> [PASSAGE FOR REVIEW]
────────────────────
1. ## Circles

In circle O and circle P, AP is equal to 10 and AC is equal to 8. Line segment CB is also perpendicular to line segment AP. Find the measure of DP.

Here's what I have so far : Since all radii of a circle are congruent, triangle CBA is an isosceles triangle. And since base angles of an isosceles triangle are congruent, angle C and angle A are both equal to 45. After there, I guess I could use trig to figure out the measures of CB and go from there, but I think I'm going in the wrong direction.
Can anybody help me?

2. It's wrong.
As the picture looks, $CB$ is not a radius of circle O.
In triangle ACP we have $CP^2=AP^2-AC^2=36$.
────────────────────
> [WHAT THE EXERCISE ASKS] According to the thread about circles O and P, which line segment is perpendicular to line segment AP?
────────────────────
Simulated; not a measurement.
{"formula": "BiSnBS4", "space_group": "P2_1", "property": "effective masses", "method": {"name": "r²SCAN+rVV10 without spin–orbit coupling or phonons, as the bare bands' conductivity masses, averaged over each edge's carriers at 300 K", "program": "The DFT code and BoltzTraP2 26.3.1", "known_error": "Without spin–orbit coupling, masses in compounds of Tl, Pb, Bi, Po or At can be far off, and in our tests on two lead chalcogenides were about four times the measured ones or more."}, "notes": ["A carrier's mass is the harmonic mean over directions.", "The distance to the next band is the least at one k-point, among the states within 0.1 eV of the edge.", "Spin–orbit coupling on its heavy atoms can change the masses markedly.", "Coordinates of k are in the reciprocal axes of the conventional cell.", "The remaining notes are on the crystal's structure and ground state.", "Without spin–orbit coupling, the gap in r²SCAN+rVV10 of a compound of Pb, Bi or Po can be far wider than the real one, as it is in PbTe and Bi₂Te₃.", "With spin–orbit coupling a gap in r²SCAN+rVV10 is usually too narrow, so it needn't be nearer the real one than the gap without."], "values": {"electron_mass_mₑ": 0.55, "electron_masses_by_direction_mₑ": {"at 3° from the normal to the ab plane": 0.41, "along b": 0.45, "at 3° from a": 1.3}, "electron_density_of_states_mass_mₑ": 0.95, "effective_density_of_conduction_states_at_300_K_per_cm3": 2.3e+19, "conduction_bottom_at": "near k = (0.13, 0, −0.2)", "distance_to_the_next_conduction_band_eV": 0.4, "hole_mass_mₑ": 1.3, "hole_masses_by_direction_mₑ": {"at 3° from a": 0.65, "along b": 2.1, "at 3° from the normal to the ab plane": 4.5}, "hole_density_of_states_mass_mₑ": 2.2, "effective_density_of_valence_states_at_300_K_per_cm3": 8e+19, "valence_top_at": "near k = (0.49, 0, −0.39)", "distance_to_the_next_valence_band_eV": 0.38}, "structure": {"cell": {"a": 5.979, "b": 6.267, "c": 9.124, "beta": 107.63}, "sites": [["Bi", "2a", 0.1919, 0, 0.355], ["Sn", "2a", 0.2301, 0.0724, 0.9426], ["B", "2a", 0.3468, 0.4963, 0.3032], ["S", "2a", 0.0651, 0.4929, 0.3398], ["S", "2a", 0.0967, 0.4801, 0.9218], ["S", "2a", 0.4931, 0.251, 0.2826], ["S", "2a", 0.5035, 0.7403, 0.2988]], "relaxed_in": "r²SCAN+rVV10", "starting_structure": "a guess, made by putting other elements into another crystal's structure, and relaxing or resizing it with learned potentials"}, "ground_state": {"method": "r²SCAN+rVV10", "program": "dft", "energy_above_hull_meV_per_atom": 0, "magnetic_order": "none"}, "run_times": {"this_property": ["r²SCAN+rVV10 single point with band energies, 6 runs (14 atoms, 30 k-points): from 13 s (bands at 63 k-points) to 33 s (bands at 255 k-points) on 16 vCPUs (AMD EPYC), summing to 2.5 min.", "r²SCAN+rVV10 single point with band energies (14 atoms, 30 k-points, bands at 2 k-points): 13 s on 4 vCPUs (AMD EPYC).", "BoltzTraP2, band interpolation and Boltzmann transport (14 atoms, 4 bands, 656 irreducible k-points): 34 s on 4 vCPUs (AMD EPYC).", "Together these used 43 vCPU-minutes."]}}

"Ga", "Ga", "Ga", "Ga", "Ga", "Ga", "Ga", "Pt", "Pt", "Pt", "Pt", "Ga", "Ga", "Ga", "Ga", "Ga", "Ga", "Ga", "Ga"], "cartesian_positions_angstrom": [[-2.387, 1.394, -13.676], [-5.436, -1.38, -13.705], [-6.224, 2.672, -13.672], [-3.148, -0.514, -12.274], [-4.198, 2.87, -12.266], [-6.624, 0.297, -12.283], [-3.103, 5.373, -12.06], [-1.456, 3.146, -12.191], [-4.304, -2.999, -12.192], [-0.435, -0.102, -12.177], [-3.133, -0.046, -10.285], [-4.604, 2.687, -10.276], [-6.238, 0.05, -10.29], [-1.512, 2.744, -10.25], [-4.631, -2.75, -10.252], [-0.066, 0.009, -10.245], [-3.104, 5.381, -10.07], [-4.694, -0.904, -9.722], [-6.2, 1.828, -9.718], [-3.079, 1.767, -9.717], [-1.536, 4.519, -9.602], [-4.635, 4.453, -9.601], [-1.592, -0.901, -9.599], [-6.21, -3.583, -9.676], [-4.671, -0.901, -7.8], [-6.211, 1.806, -7.797], [-3.094, 1.786, -7.797], [-6.211, -3.585, -7.776], [-1.538, 4.483, -7.721], [-4.666, 4.472, -7.721], [-1.56, -0.884, -7.72], [-4.652, 2.677, -7.175], [-6.203, 0.012, -7.173], [-3.121, 0.002, -7.174], [-1.547, 8.076, -7.168], [-4.666, -2.686, -7.168], [-1.55, 2.683, -7.168], [-3.105, 5.38, -7.161], [-4.663, -2.685, -5.271], [-6.207, 0.006, -5.275], [-3.113, 0.001, -5.275], [-4.656, 2.683, -5.275], [0.006, 0.002, -5.271], [-1.554, 2.684, -5.271], [-3.106, 5.38, -5.264], [-6.212, -3.586, -4.677], [-1.551, 4.483, -4.684], [-4.661, -0.894, -4.676], [-6.209, 1.794, -4.676], [-1.554, -0.895, -4.684], [-3.106, 1.791, -4.676], [-4.66, 4.482, -4.684], [-6.212, -3.586, -2.781], [-1.553, 4.483, -2.781], [-4.659, -0.897, -2.781], [-6.212, 1.793, -2.781], [-1.553, -0.897, -2.781], [-3.106, 1.793, -2.781], [-4.659, 4.483, -2.781], [-4.659, -2.69, -2.193], [-6.212, 0.0, -2.193], [-3.106, 0.0, -2.193], [-4.659, 2.69, -2.193], [0.0, 0.0, -2.193], [-1.553, 2.69, -2.193], [-3.106, 5.38, -2.193], [-4.659, -2.69, -0.294], [-6.212, 0.0, -0.294], [-3.106, 0.0, -0.294], [-4.659, 2.69, -0.294], [0.0, 0.0, -0.294], [-1.553, 2.69, -0.294], [-3.106, 5.38, -0.294], [-6.212, -3.586, 0.294], [-1.553, 4.483, 0.294], [-4.659, -0.897, 0.294], [-6.212, 1.793, 0.294], [-1.553, -0.897, 0.294], [-3.106, 1.793, 0.294], [-4.659, 4.483, 0.294], [-6.212, -3.586, 2.193], [-1.553, 4.483, 2.193], [-4.659, -0.897, 2.193], [-6.212, 1.793, 2.193], [-1.553, 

0.7368, 0.7761], ["Ti", 0.4916, 0.1516, 0.7892], ["B", 0.3444, 0.9384, 0.4584], ["B", 0.2118, 0.2937, 0.6807], ["O", 0.5418, 0.6225, 0.9043], ["Ti", 0.8458, 0.9018, 0.4883], ["O", 0.8105, 0.9786, 0.5473], ["N", 0.002, 0.8318, 0.9563], ["O", 0.649, 0.5073, 0.7045], ["B", 0.4925, 0.7222, 0.7884], ["O", 0.1546, 0.8215, 0.86], ["O", 0.5931, 0.1204, 0.4285], ["Ti", 0.5982, 0.5695, 0.8541], ["O", 0.1899, 0.3532, 0.7669], ["O", 0.6303, 0.6243, 0.4289], ["B", 0.6905, 0.1199, 0.4551], ["O", 0.4368, 0.2823, 0.9646], ["O", 0.2919, 0.4811, 0.9576], ["O", 0.2608, 0.6967, 0.7085], ["O", 0.95, 0.3036, 0.8961], ["N", 0.0484, 0.022, 0.5727], ["B", 0.8454, 0.6166, 0.8168], ["O", 0.2696, 0.235, 0.7114], ["O", 0.0042, 0.2419, 0.7636], ["O", 0.4824, 0.7246, 0.5062], ["O", 0.2123, 0.9251, 0.9613], ["O", 0.3967, 0.0337, 0.8105], ["O", 0.3796, 0.7014, 0.6197], ["B", 0.9852, 0.2918, 0.8567], ["O", 0.3902, 0.2697, 0.7705], ["B", 0.181, 0.5747, 0.4755], ["O", 0.5886, 0.2046, 0.8302], ["O", 0.6381, 0.3828, 0.6451], ["O", 0.7525, 0.6227, 0.845], ["O", 0.8264, 0.8587, 0.9023], ["B", 0.3562, 0.7102, 0.5076], ["O", 0.1537, 0.611, 0.6517], ["B", 0.5019, 0.6971, 0.6135], ["O", 0.827, 0.5496, 0.7821], ["B", 0.2836, 0.4275, 0.9198], ["B", 0.9292, 0.6978, 0.6929], ["B", 0.7397, 0.941, 0.9196], ["O", 0.6596, 0.7828, 0.7227], ["O", 0.6432, 0.9514, 0.5947], ["O", 0.8151, 0.0495, 0.7212], ["B", 0.882, 0.8692, 0.941], ["O", 0.5522, 0.6997, 0.5751], ["O", 0.573, 0.0796, 0.7461], ["Ti", 0.6878, 0.6631, 0.6876], ["Ti", 0.6738, 0.1206, 0.7059], ["B", 0.2321, 0.4574, 0.5342], ["O", 0.2442, 0.8675, 0.4537], ["Ti", 0.8241, 0.3692, 0.4985], ["B", 0.0534, 0.9139, 0.5982], ["N", 0.4566, 0.3902, 0.5956], ["O", 0.251, 0.1227, 0.5488], ["Ti", 0.9381, 0.6469, 0.548], ["O", 0.3466, 0.0467, 0.4799], ["B", 0.2815, 0.2877, 0.7503], ["B", 0.5313, 0.9573, 0.8907], ["O", 0.2868, 0.5254, 0.5663], ["O", 0.7799, 0.1823, 0.9164], ["B", 0.8415, 0.9973, 0.7588]]}, "definitions": "The barrier for holes is the channel's valence edge less the insulator's, and that for electrons is the insulator's conduction edge less the channel's. By our own rule, the glass's valence edge passes over one filled level for every 20 anions, which in oxides usually puts it 0.2 to 0.7 eV under the highest, and with nitrogen can put it further. Its conduction edge passes over up to as many empty levels that are spread over fewer than ten atoms.", "run_times": ["r²SCAN and HSE06 on the channel's crystal in our DFT code (8 atoms): 26 s on 16 vCPUs (Intel Xeon).", "melt, quench and vibrations of the glass with PET-MAD, 6 runs (126 atoms): 2,942 to 3,735 s each on 4 vCPUs (AMD EPYC).", "r²SCAN relaxation of the glass in our DFT code, 6 runs (126 atoms): 288 to 784 s each on 16 vCPUs (AMD EPYC, Intel Xeon).", "levels of the glass in our DFT code, once with HSE06 and twice with dielectric-dependent PBE0, 6 runs (126 atoms): 261 to 479 s each on 16 vCPUs (AMD EPYC, Intel Xeon).", "melt and quench of the insulator on the channel with PET-MAD, 10 runs (242 atoms): 743 to 1,336 s each on 16 vCPUs (AMD EPYC, Intel Xeon).", "r²SCAN relaxation of the stack in our DFT code, 10 runs (242 atoms): 150 to 382 s each on 16 vCPUs (AMD EPYC, Intel Xeon)."]}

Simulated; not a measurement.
{"material": "amorphous SiO₂/largely crystalline HfO₂ with an oxide layer of 50% B and 50% Bi", "family": "dipole layers between amorphous silica and largely crystalline hafnia", "design": {"dopant": "Bi", "codopant": "B", "share": 50}, "added_cations_1e14_per_cm2": {"B": 3.63, "Bi": 3.63}, "method": "Learned potentials made this structure. NEP89 quenched the two films, and PET-MAD relaxed them, and then, with every mass set to 25 u, melted the middle of the stack at 5000 K, held it at 3200 K for 4.5 ps, cooled it to 1400 K in 9 ps and then to 100 K, and relaxed it. r²SCAN at 500 eV (PAW, Γ point, dipole correction) then relaxed it for up to 12 steps, towards 0.12 eV/Å. Atoms tagged 0 stayed where the potentials put them, and those tagged 2 moved as one body. The undoped stacks' and crystalline oxides' values were calculated beforehand in the DFT code, with the same PAW files. A threshold shift is the vacuum step of a blank, which is the same stack with a layer of HfO₂, less this stack's.", "check_against_measurements": "This method missed its check: for six elements, differences between mean shifts were 0.32 V off, where 0.25 was allowed and predicting no change gives 0.44. That supports a large change's direction, and not its size. The other quantities are unchecked. No measured shift was compared for B. No measured shift was compared for Bi.", "limits": "There is no silicon channel, gate metal or fixed charge, and the layer was put at the interface by hand. The potentials have no explicit long-range electrostatics. PET-MAD's energies favour large dipoles more than r²SCAN's do, so it probably exaggerates differences between layers. The slab's free faces can set its gap. The melt's height is fixed by an assumed volume for each oxide, which the added thickness mostly repeats.", "note": "This is one small glass. Its step scatters from glass to glass by 0.6 to 1.2 V, depending on the layer, so only the mean of many is a prediction. A state's shares are as the DFT code divides it among the atoms, and another division would give other shares.", "zero_of_the_shifts": "The blank only adds HfO₂ to HfO₂, which should shift nothing, yet its vacuum step lies 0.26 ± 0.05 V from that of the stack with no layer, for an unknown cause. So the zero of these shifts is unsure by about that much, and those from the blank were mostly more negative than the measured ones.", "threshold_shift_of_all_cells_V": {"mean": -0.601, "standard_error": 0.066, "cells": 128, "mean_from_the_stack_with_no_layer": -0.336}, "r2SCAN": {"vacuum_step_hafnia_less_silica_eV": -2.039, "slab_gap_eV": 3.337, "highest_filled_state_shares": {"Si": 0.0, "O": 0.93, "Hf": 0.02, "Bi": 0.03, "B": 0.01}, "lowest_empty_state_shares": {"Si": 0.02, "O": 0.39, "Hf": 0.01, "Bi": 0.57, "B": 0.01}, "threshold_shift_V": -0.053, "largest_force_left_eV_per_angstrom": 0.088, "dopants": {"B": {"effective_coordination_number": 2.96, "oxygen_bond_angstrom": 1.376, "share_of_its_oxygens_on_Si": 0.45, "share_of_its_oxygens_on_Hf": 0.36}, "Bi": {"effective_coordination_number": 4.22, "oxygen_bond_angstrom": 2.234, "share_of_its_oxygens_on_Si": 0.16, "share_of_its_oxygens_on_Hf": 0.79}}, "Si_O_Si_bridges": 43, "oxygens_on_one_Si": 10, "O_O_bonds": 0}, "structure_from_the_learned_potentials": {"cell_angstrom": [10.5, 10.5, 29.0], "elements": "Si O Si Si Si O O O O Si O O Si O O O O O Si O O Si O O Si Si O Si O Si O O O O Si O O Si O Si O O O Si Si O Si Si Si O Si O O O Si O O O O O O O O Si O O O O O Si O O O Hf Hf Hf Hf Hf Hf O Hf O Hf O O O O O Hf Hf O O O O Hf O O O Hf O O O O O Hf O O O O Hf Hf Hf Hf O O O O O O O O Hf O Hf O O O Hf O O O O Hf O O O O Hf O Hf O O Hf O O Bi O O O O Bi B O Bi B O O B O B Bi O O O", "tags": "11110110001110111110001100100110001001000111100100111100011001000011011112122121111121212221122221111212121121221211221111211221112211222222122211111111111111111111", "positions_angstrom": [[9.332, 7.911, 11.962], [7.862, 10.434, 11.437], [6.461, 9.665, 11.068], [2.648, 7.884, 9.324], [8.864, 7.868, 6.307], [10.48, 8.96, 12.373], [1.341, 5.102, 11.815], [5.533, 2.681, 6.645], [7.373, 4.471, 6.005], [2.384, 2.802, 8.86], [8.43, 9.173, 19.547], [9.515, 4.41, 10.302], [5.013, 4.982, 11.697], [10.433, 10.126, 8.536], [3.359, 9.355, 9.354], [8.746, 1.458, 9.614], [9.119, 8.041, 10.336], [3.348, 1.638, 9.604], [7.902, 7.567, 9.381], [9.747, 3.645, 5.356], [7.304, 3.575, 8.449], [9.928, 2.061, 5.736], [6.354, 5.536, 12.408], [2.283, 7.235, 13.466], [4.35, 5.27, 8.765], [6.373, 3.944, 7.155], [2.026, 7.485, 10.776], [0.784, 9.171, 7.523], [3.167, 4.187, 8.645], [10.192, 4.923, 11.718], [1.461, 10.419, 11.141], [6.188, 0.344, 5.626], [8.029, 0.079, 7.471], [1.421, 7.861, 8.209], [1.212, 1.53, 11.161], [2.064, 2.247, 7.397], [4.922, 0.519, 7.979], [3.67, 2.417, 13.022], [10.311, 8.581, 6.386], [8.949, 4.845, 6.138], [3.718, 6.763, 8.844], [10.175, 1.48, 11.793], [9.8, 6.393, 12.159], [8.494, 4.63, 9.022], [4.189, 0.265, 9.367], [1.906, 10.106, 6.84], [2.13, 1.106, 6.264], [8.658, 1.324, 11.199], [5.07, 1.144, 6.478], [5.334, 5.141, 7.496], [5.464, 10.457, 13.667], [5.788, 9.308, 12.508], [5.413, 0.189, 10.408], [7.675, 5.968, 9.456], [7.746, 10.481, 5.866], [3.649, 1.097, 5.68], [9.071, 6.394, 5.632], [5.187, 4.861, 10.09], [4.5, 3.609, 12.339], [9.815, 1.931, 7.365], [0.899, 1.515, 5.265], [4.683, 1.167, 12.953], [9.45, 4.824, 7.694], [9.256, 0.728, 8.304], [8.181, 7.773, 7.792], [7.981, 8.925, 5.426], [3.848, 6.071, 11.908], [2.264, 2.194, 12.182], [8.751, 1.072, 5.148], [2.296, 6.463, 12.037], [6.65, 8.411, 10.033], [1.112, 2.553, 9.865], [6.494, 5.244, 15.42], [6.955, 9.136, 23.422], [2.727, 8.708, 14.742], [8.705, 6.552, 22.323], [5.203, 1.3, 22.321], [3.573, 4.93, 19.736], [5.203, 6.55, 22.325], [8.476, 3.904, 19.727], [6.914, 5.272, 19.578], [5.152, 6.383, 20.195], [10.255, 9.853, 16.451], [0.378, 3.202, 19.065], [1.702, 10.431, 23.792], [10.101, 6.057, 18.064], [10.458, 5.143, 21.844], [1.703, 5.884, 20.081], [10.454, 9.139, 23.423], [1.703, 6.55, 22.328], [10.45, 10.393, 21.839], [3.735, 7.932, 16.464], [3.566, 0.905, 18.01], [3.452, 10.388, 21.837], [10.454, 3.886, 23.425], [6.955, 2.413, 22.033], [1.701, 2.737, 23.849], [6.804, 6.938, 18.236], [8.759, 7.588, 18.286], [3.062, 8.432, 19.048], [1.005, 3.219, 16.514], [8.705, 7.988, 23.85], [6.867, 1.456, 18.242], [5.203, 10.429, 23.794], [6.945, 0.073, 19.714], [10.455, 7.669, 22.033], [0.204, 8.754, 18.454], [5.137, 1.11, 20.215], [8.702, 10.429, 23.798], [3.578, 10.264, 19.652], [8.705, 1.301, 22.323], [3.454, 9.136, 23.421], [10.24, 10.287, 19.745], [1.704, 7.99, 23.852], [7.235, 4.482, 17.588], [5.463, 9.324, 19.09], [6.956, 10.386, 21.837], [3.453, 7.662, 22.036], [8.732, 8.564, 16.621], [4.507, 9.674, 14.668], [8.363, 2.436, 14.251], [1.614, 1.994, 17.917], [10.453, 2.421, 22.03], [4.98, 2.414, 18.261], [1.674, 0.648, 19.992], [6.955, 7.663, 22.034], [8.701, 5.179, 23.795], [4.825, 7.594, 18.138], [8.734, 1.1, 20.231], [10.236, 0.789, 18.004], [5.204, 2.737, 23.847], [3.45, 5.136, 21.842], [10.328, 4.969, 19.737], [3.76, 5.894, 18.061], [6.951, 5.137, 21.839], [3.453, 2.414, 22.034], [5.202, 5.178, 23.797], [3.452, 3.885, 23.425], [8.705, 2.737, 23.851], [1.701, 1.302, 22.319], [5.417, 3.86, 19.623], [5.204, 7.988, 23.848], [6.954, 3.885, 23.423], [1.704, 5.18, 23.804], [1.484, 0.624, 16.173], [1.087, 2.156, 14.725], [1.783, 10.007, 13.471], [9.594, 3.962, 12.915], [9.104, 0.487, 15.244], [6.88, 0.488, 14.307], [1.723, 7.218, 17.703], [6.344, 4.427, 16.474], [5.389, 3.441, 16.629], [6.511, 6.91, 13.959], [8.078, 1.088, 14.588], [7.896, 2.554, 11.93], [3.124, 2.674, 14.512], [8.587, 3.026, 13.036], [8.064, 7.998, 12.943], [1.085, 9.761, 12.33], [8.704, 2.77, 17.951], [8.672, 6.387, 20.206], [3.08, 3.233, 18.778], [1.083, 8.437, 15.892]]}, "structure_after_r2SCAN": {"cell_angstrom": [10.5, 10.5, 29.0], "elements": "Si O Si Si Si O O O O Si O O Si O O O O O Si O O Si O O Si Si O Si O Si O O O O Si O O Si O Si O O O Si Si O Si Si Si O Si O O O Si O O O O O O O O Si O O O O O Si O O O Hf Hf Hf Hf Hf Hf O Hf O Hf O O O O O Hf Hf O O O O Hf O O O Hf O O O O O Hf O O O O Hf Hf Hf Hf O O O O O O O O Hf O Hf O O O Hf O O O O Hf O O O O Hf O Hf O O Hf O O Bi O O O O Bi B O Bi B O O B O B Bi O O O", "tags": "11110110001110111110001100100110001001000111100100111100011001000011011112122121111121212221122221111212121121221211221111211221112211222222122211111111111111111111", "positions_angstrom": [[9.214, 7.937, 11.938], [7.793, 10.445, 11.46], [6.41, 9.664, 11.05], [2.64, 7.874, 9.321], [8.864, 7.868, 6.307], [10.358, 8.996, 12.329], [1.181, 5.081, 11.832], [5.533, 2.681, 6.645], [7.373, 4.471, 6.005], [2.384, 2.802, 8.86], [7.646, 9.242, 19.319], [9.445, 4.403, 10.304], [4.908, 4.929, 11.753], [10.433, 10.126, 8.536], [3.341, 9.355, 9.391], [8.682, 1.442, 9.589], [9.068, 8.054, 10.307], [3.318, 1.634, 9.61], [7.857, 7.57, 9.36], [9.747, 3.645, 5.356], [7.304, 3.575, 8.449], [9.928, 2.061, 5.736], [6.244, 5.538, 12.434], [2.013, 7.244, 13.417], [4.35, 5.27, 8.765], [6.373, 3.944, 7.155], [2.001, 7.427, 10.75], [0.784, 9.171, 7.523], [3.167, 4.187, 8.645], [10.034, 4.94, 11.737], [1.32, 10.483, 11.093], [6.188, 0.344, 5.626], [8.029, 0.079, 7.471], [1.421, 7.861, 8.209], [1.071, 1.593, 11.102], [2.064, 2.247, 7.397], [4.922, 0.519, 7.979], [3.467, 2.388, 12.982], [10.311, 8.581, 6.386], [8.949, 4.845, 6.138], [3.718, 6.763, 8.844], [10.051, 1.56, 11.761], [9.671, 6.42, 12.161], [8.468, 4.644, 9.007], [4.172, 0.27, 9.363], [1.906, 10.106, 6.84], [2.13, 1.106, 6.264], [8.544, 1.349, 11.166], [5.07, 1.144, 6.478], [5.334, 5.141, 7.496], [5.126, 10.39, 13.563], [5.645, 9.278, 12.444], [5.406, 0.227, 10.392], [7.627, 5.972, 9.439], [7.746, 10.481, 5.866], [3.649, 1.097, 5.68], [9.071, 6.394, 5.632], [5.106, 4.869, 10.144], [4.458, 3.514, 12.381], [9.815, 1.931, 7.365], [0.899, 1.515, 5.265], [4.266, 1.003, 12.8], [9.45, 4.824, 7.694], [9.256, 0.728, 8.304], [8.181, 7.773, 7.792], [7.981, 8.925, 5.426], [3.7, 5.962, 12.048], [2.08, 2.328, 12.107], [8.751, 1.072, 5.148], [2.158, 6.416, 12.03], [6.603, 8.424, 9.999], [1.047, 2.566, 9.781], [5.806, 5.369, 15.356], [6.154, 9.169, 23.288], [2.334, 8.726, 14.669], [7.904, 6.585, 22.19], [4.401, 1.333, 22.187], [2.791, 4.968, 19.617], [4.402, 6.582, 22.191], [7.71, 3.933, 19.658], [6.17, 5.32, 19.46], [4.376, 6.439, 20.064], [9.668, 9.867, 16.269], [-0.424, 3.28, 18.843], [0.9, 10.464, 23.658], [9.329, 6.096, 17.916], [9.657, 5.176, 21.71], [0.913, 5.922, 19.965], [9.653, 9.172, 23.289], [0.902, 6.583, 22.194], [9.649, 10.426, 21.705], [3.129, 8.016, 16.427], [2.823, 0.954, 17.901], [2.65, 10.421, 21.703], [9.653, 3.92, 23.291], [6.154, 2.446, 21.899], [0.9, 2.77, 23.715], [6.064, 7.008, 18.125], [8.02, 7.645, 18.078], [2.267, 8.482, 18.942], [0.656, 3.316, 16.341], [7.904, 8.021, 23.716], [6.074, 1.497, 18.123], [4.402, 10.462, 23.66], [6.161, 0.119, 19.593], [9.654, 7.702, 21.899], [-0.539, 8.789, 18.294], [4.353, 1.167, 20.092], [7.9, 10.462, 23.664], [2.789, 10.31, 19.53], [7.904, 1.334, 22.189], [2.653, 9.169, 23.288], [9.469, 10.327, 19.572], [0.902, 8.023, 23.718], [6.556, 4.568, 17.501], [4.676, 9.368, 19.032], [6.154, 10.419, 21.704], [2.652, 7.696, 21.902], [8.105, 8.557, 16.376], [4.22, 9.497, 14.529], [7.944, 2.53, 14.167], [0.893, 2.048, 17.787], [9.652, 2.454, 21.896], [4.22, 2.481, 18.149], [0.884, 0.701, 19.872], [6.153, 7.696, 21.9], [7.899, 5.212, 23.661], [4.101, 7.626, 18.121], [7.96, 1.145, 20.076], [9.497, 0.82, 17.828], [4.402, 2.77, 23.713], [2.649, 5.169, 21.708], [9.551, 5.033, 19.592], [2.978, 5.94, 17.954], [6.15, 5.17, 21.705], [2.652, 2.447, 21.9], [4.4, 5.211, 23.663], [2.651, 3.918, 23.291], [7.904, 2.77, 23.717], [0.9, 1.335, 22.186], [4.653, 3.928, 19.499], [4.403, 8.021, 23.714], [6.153, 3.918, 23.289], [0.902, 5.213, 23.67], [0.872, 0.664, 16.11], [0.815, 2.19, 14.59], [1.56, 10.151, 13.441], [9.344, 4.006, 12.916], [8.688, 0.477, 14.948], [6.412, 0.622, 14.254], [1.023, 7.239, 17.518], [5.65, 4.534, 16.39], [4.679, 3.565, 16.569], [6.292, 7.014, 13.895], [7.649, 1.169, 14.43], [7.733, 2.582, 11.823], [2.895, 2.578, 14.474], [8.314, 3.091, 12.973], [7.915, 8.042, 12.868], [0.915, 9.849, 12.276], [7.928, 2.784, 17.885], [7.91, 6.442, 20.066], [2.32, 3.262, 18.724], [0.547, 8.512, 15.702]]}, "run_times": ["melt and quench of 2 cells with the learned potential PET-MAD, 64 runs (164 atoms): 2,165 to 8,249 s each on 4 vCPUs (AMD EPYC, Intel Xeon).", "r²SCAN relaxation, 128 runs (164 atoms): 113 to 926 s each on 16 vCPUs (AMD EPYC, Intel Xeon).", "HSE06 single point, 4 runs (164 atoms): 850 to 1,168 s each on 16 vCPUs (Intel Xeon)."]}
────────────────────
> [SOLVED PROBLEM] Line segment CB.